Passing __m256 parameter is as follow:

  1. when target supports avx or avx512, passing it with 32 byte alignment;
  2. Otherwise, passing it with 16 byte alignment.

This pach will passing m128/m256/__m512 following i386 System V ABI and
apply it to Linux only since other System V OS (e.g Darwin, PS4 and FreeBSD) don't
want to spend any effort dealing with the ramifications of ABI breaks at present.

Diff Detail

Event Timeline

LiuChen3 created this revision.Apr 21 2020, 7:16 AM

I'm not sure this is right. _m512 is just a typedef to a 64 byte vector_size attribute. This patch changes the behavior of using 64 byte vector_size on an sse/avx target. Prior to avx512 existing an avx target would pass a 512 bit vector 32 byte aligned. It does't make sense to me to change the alignment on an avx target just because avx512 exists, but isn't enabled.

I might be wrong, but I wonder if we should be using the alignment of the type not the size of the type? All the _m128/_m256/_m512 types have an alignment attribute on them.

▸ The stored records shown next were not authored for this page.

O 5.101 8.297 15.951
Si 6.462 3.804 16.302
O 3.448 0.013 16.386
O 2.665 6.652 16.447
O 5.626 5.184 16.586
Hf 3.371 8.584 16.809
Hf 3.564 4.967 16.922
O 10.462 3.255 17.006
O 7.893 7.215 17.107
O 6.716 10.382 17.22
Hf 8.442 9.334 17.267
O 2.69 3.247 17.431
O 6.619 2.78 17.528
O 9.768 0.147 17.821
Ta 1.099 3.43 18.404
O 2.178 5.343 18.581
O 1.975 8.569 18.614
O 4.603 8.746 18.641
Eu 6.185 6.774 18.746
O 9.903 8.241 18.728
O 4.676 4.835 18.86
O 7.334 4.796 18.927
O 1.388 1.571 19.029
O 4.685 1.562 19.068
O 10.29 5.008 19.053
Hf 0.655 10.193 19.117
Hf 5.919 10.409 19.086
Hf 0.84 6.779 19.18
O 7.337 8.934 19.203
Hf 6.006 3.294 19.355
O 7.436 1.124 19.957
Hf 8.701 4.992 20.335
Hf 3.116 1.694 20.377
O 2.128 3.484 20.388
Hf 3.366 5.115 20.407
Hf 8.768 8.352 20.439
Hf 3.453 8.575 20.365
O 7.618 6.714 20.485
O 2.34 10.3 20.509
O 2.203 6.875 20.61
O 9.696 2.952 20.685
O 4.718 6.812 20.754
O 10.087 6.776 20.846
O 9.977 10.095 20.771
Si 8.328 2.065 20.92
O 4.603 3.317 20.901
O 4.93 10.06 20.866
O 7.322 3.369 20.991
O 3.548 1.513 22.481
O 8.798 1.516 22.47
O 3.548 5.012 22.481
O 8.802 5.018 22.467
O 3.544 8.52 22.482
O 8.798 8.527 22.467
O 0.83 1.518 22.673
O 6.076 1.514 22.675
O 0.83 5.015 22.669
O 6.076 5.018 22.668
O 0.827 8.519 22.674
O 6.074 8.518 22.669
Hf 4.963 3.265 22.962
Hf 10.215 3.265 22.952
Hf 4.962 6.766 22.962
Hf 10.217 6.767 22.951
Hf 4.959 10.266 22.965
Hf 10.213 10.269 22.955
Hf 2.3 1.514 24.067
Hf 7.553 1.515 24.058
Hf 2.299 5.012 24.065
Hf 7.552 5.018 24.052
Hf 2.298 8.516 24.068
Hf 7.551 8.518 24.053
O 3.596 3.262 24.438
O 8.847 3.268 24.423
O 3.597 6.765 24.438
O 8.849 6.77 24.42
O 3.595 10.265 24.443
O 8.847 10.269 24.43
O 1.151 3.266 24.488
O 6.407 3.27 24.483
O 1.154 6.764 24.483
O 6.408 6.768 24.481
O 1.152 10.267 24.488
O 6.406 10.264 24.486

A slab (Eu4Hf24O112Si24Ta4), relaxed in r2SCAN:
168
Lattice="10.5 0 0 0 10.5 0 0 0 30" pbc="T T F"
O 7.545 0.778 5.433
O 10.329 0.141 5.549
O 1.851 8.677 5.661
O 4.796 1.503 5.777
O 2.276 0.732 5.927
O 6.737 3.185 5.945
O 2.401 5.958 5.879
Si 8.825 0.057 6.162
Si 6.364 1.635 6.19
O 4.416 7.71 6.162
O 8.548 8.969 6.157
Si 2.773 7.508 6.315
Si 1.202 10.078 6.255
O 2.776 3.269 6.437
O 6.147 5.694 6.357
Si 3.366 1.736 6.544
Si 2.027 4.667 6.847
O 0.393 4.509 6.893
Si 6.69 4.343 7.058
O 9.346 6.672 7.098
Si 5.548 6.995 7.119
Si 8.456 7.984 7.423
O 8.212 4.478 7.601
O 6.854 7.806 7.631
O 8.913 0.657 7.694
Si 9.656 5.201 7.709
O 6.475 1.238 7.773
O 0.888 9.844 7.845
O 2.497 7.604 7.914
O 3.584 1.217 8.06
O 5.593 3.934 8.2
O 2.55 5.073 8.335
O 4.798 6.534 8.479
O 9.142 8.653 8.727
Si 7.773 1.135 8.756
Si 3.217 6.475 8.825
Si 0.05 9.358 9.147
O 10.115 5.268 9.256
O 7.69 2.615 9.426
Si 3.788 1.322 9.63
Si 6.177 3.316 9.686
O 1.026 8.385 9.918
O 7.542 0.105 9.964
O 2.472 2.121 10.1
O 5.123 2.111 10.066
O 3.686 10.361 10.341
O 10.057 10.393 10.344
O 2.928 6.671 10.382
Si 0.122 5.104 10.805
O 1.539 4.346 10.936
O 6.345 4.312 10.911
Si 8.649 0.107 11.144
Si 1.726 7.528 11.051
Si 2.027 2.898 11.405
O 0.51 6.529 11.543
O 9.523 4.203 11.688
Si 3.717 9.657 11.795
O 8.715 1.531 11.944
O 5.215 9.097 11.93
O 0.727 2.192 12.04
O 2.547 8.533 12.031
O 7.984 9.589 12.245
Si 9.753 2.694 12.436
O 6.965 7.185 12.427
O 3.226 2.864 12.516
Si 6.591 8.698 12.686
Eu 7.081 5.135 12.839
O 3.348 0.232 12.976
O 0.086 10.252 13.449
Si 3.409 1.724 13.658
O 9.539 2.87 14.001
O 6.447 9.214 14.21
O 5.628 5.21 14.539
O 2.032 1.703 14.58
O 8.602 5.507 14.638
Eu 8.598 10.214 14.556
O 4.536 1.852 14.772
O 1.555 8.372 14.801
Ta 1.299 10.351 14.809
O 1.68 5.387 15.406
O 8.493 8.172 15.494
Eu 10.367 4.01 15.687
Si 8.457 6.6 15.81
Ta 2.171 7.065 15.963
O 10.492 0.186 16.082
O 2.952 10.309 16.089
O 7.02 3.347 16.245
O 7.322 0.299 16.293
Ta 5.717 4.631 16.291
Eu 6.256 8.859 16.424
Hf 3.475 1.917 16.574
O 4.029 3.849 16.565
O 3.869 7.732 16.554
O 6.971 6.44 16.663
O 9.7 6.104 16.785
O 1.456 2.327 17.035
O 9.367 2.619 17.23
Hf 7.441 1.822 17.552
O 1.335 7.599 17.552
O 5.406 1.725 17.785
Hf 2.979 9.355 17.881
Ta 0.132 1.352 18.046
O 3.203 0.858 18.332
O 5.733 4.946 18.315
O 7.65 8.456 18.29
O 4.929 9.491 18.545
O 1.073 10.126 18.545
O 8.817 0.506 18.589
O 1.289 4.939 18.57
Hf 10.434 6.338 18.646
Hf 6.866 6.686 18.949
O 8.535 5.56 18.964
O 7.383 2.686 19.483
Hf 4.668 1.226 19.607
O 0.44 2.362 19.633
O 4.902 6.8 19.631
O 2.812 8.368 19.749
O 3.732 3.034 19.89
O 10.101 7.92 19.877
Hf 8.214 9.54 19.997
Hf 4.787 4.78 20.099
Hf 1.588 3.925 20.21
Hf 8.386 4.083 20.3
Hf 1.046 9.184 20.311
Hf 4.852 8.671 20.389
O 6.848 8.013 20.548
O 6.444 0.084 20.559
O 10.301 4.986 20.683
O 3.464 0.071 20.793
O 6.725 5.186 20.752
O 3.006 5.337 20.8
O 10.026 10.397 20.817
O 1.406 4.058 22.378
O 4.907 4.058 22.375
O 8.41 4.06 22.373
O 1.399 9.309 22.37
O 4.908 9.308 22.37
O 8.418 9.31 22.37
O 1.406 1.337 22.564
O 4.907 1.333 22.566
O 8.409 1.336 22.561
O 1.405 6.584 22.566
O 4.906 6.583 22.567
O 8.407 6.586 22.562
Hf 3.155 0.222 22.853
Hf 6.66 0.221 22.852
Hf 10.157 0.217 22.855
Hf 3.154 5.469 22.86
Hf 6.657 5.47 22.857
Hf 10.155 5.467 22.858
Hf 1.406 2.803 23.959
Hf 4.908 2.805 23.957
Hf 8.409 2.803 23.955
Hf 1.404 8.056 23.954
Hf 4.907 8.056 23.953
Hf 8.409 8.056 23.953
O 3.157 4.098 24.333
O 6.659 4.098 24.328
O 10.153 4.095 24.331
O 3.153 9.349 24.321
O 6.66 9.348 24.322
O 10.158 9.347 24.333
O 3.157 1.657 24.381
O 6.658 1.656 24.38
O 10.157 1.652 24.383
O 3.155 6.909 24.382
O 6.657 6.908 24.38
O 10.154 6.904 24.382

A slab (Eu4Hf24O112Si24Ta4), relaxed in r2SCAN:
168
Lattice="10.5 0 0 0 10.5 0 0 0 30" pbc="T T F"
O 3.939 5.173 5.505
O 6.318 6.711 5.482
O 1.421 1.264 5.736
O 8.316 8.392 5.661
O 9.181 1.003 5.802
O 1.202 4.577 5.801
O 3.978 0.631 5.937
O 0.269 9.429 5.937
O 8.992 4.563 5.999
O 10.44 6.802 6.008
O 5.67 9.144 5.969
O 6.534 1.057 6.161
Si 5.37 5.598 6.174
Si 6.825 8.054 6.243
Si 0.126 0.5 6.32
O 6.305 4.277 6.33
Si 2.709 4.539 6.393
Si 9.786 8.22 6.367
Si 10.389 5.257 6.481
Si 5.329 0.082 6.611
Si 2.78 1.459 6.605
O 3.137 3.019 6.69
Si 7.97 1.132 6.884
Si 7.769 4.099 6.989
O 8.038 2.604 7.519
O 4.993 6.322 7.574
O 2.613 5.385 7.777
O 0.086 0.824 7.932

I'm not sure this is right. _m512 is just a typedef to a 64 byte vector_size attribute. This patch changes the behavior of using 64 byte vector_size on an sse/avx target. Prior to avx512 existing an avx target would pass a 512 bit vector 32 byte aligned. It does't make sense to me to change the alignment on an avx target just because avx512 exists, but isn't enabled.

If we use an library function which passing __m512 on stack(such as variadic function) compiled with avx512 but the caller compiled without avx512, this will cause run fail. But actually, when parameters passed by registers, it will cause run fail too because caller and callee use different register. Therefore, it is hard to say whether it is reasonable to align to 64 bytes.

but I wonder if we should be using the alignment of the type not the size of the type? All the _m128/_m256/_m512 types have an alignment attribute on them.

That's reasonable. Then we can omit getTypeSize().

I'm not sure this is right. _m512 is just a typedef to a 64 byte vector_size attribute. This patch changes the behavior of using 64 byte vector_size on an sse/avx target. Prior to avx512 existing an avx target would pass a 512 bit vector 32 byte aligned. It does't make sense to me to change the alignment on an avx target just because avx512 exists, but isn't enabled.

If we use an library function which passing __m512 on stack(such as variadic function) compiled with avx512 but the caller compiled without avx512, this will cause run fail. But actually, when parameters passed by registers, it will cause run fail too because caller and callee use different register. Therefore, it is hard to say whether it is reasonable to align to 64 bytes.

See:

https://bugs.llvm.org/show_bug.cgi?id=39501
https://reviews.llvm.org/D53919

GCC warns in this case.

I'm not sure this is right. _m512 is just a typedef to a 64 byte vector_size attribute. This patch changes the behavior of using 64 byte vector_size on an sse/avx target. Prior to avx512 existing an avx target would pass a 512 bit vector 32 byte aligned. It does't make sense to me to change the alignment on an avx target just because avx512 exists, but isn't enabled.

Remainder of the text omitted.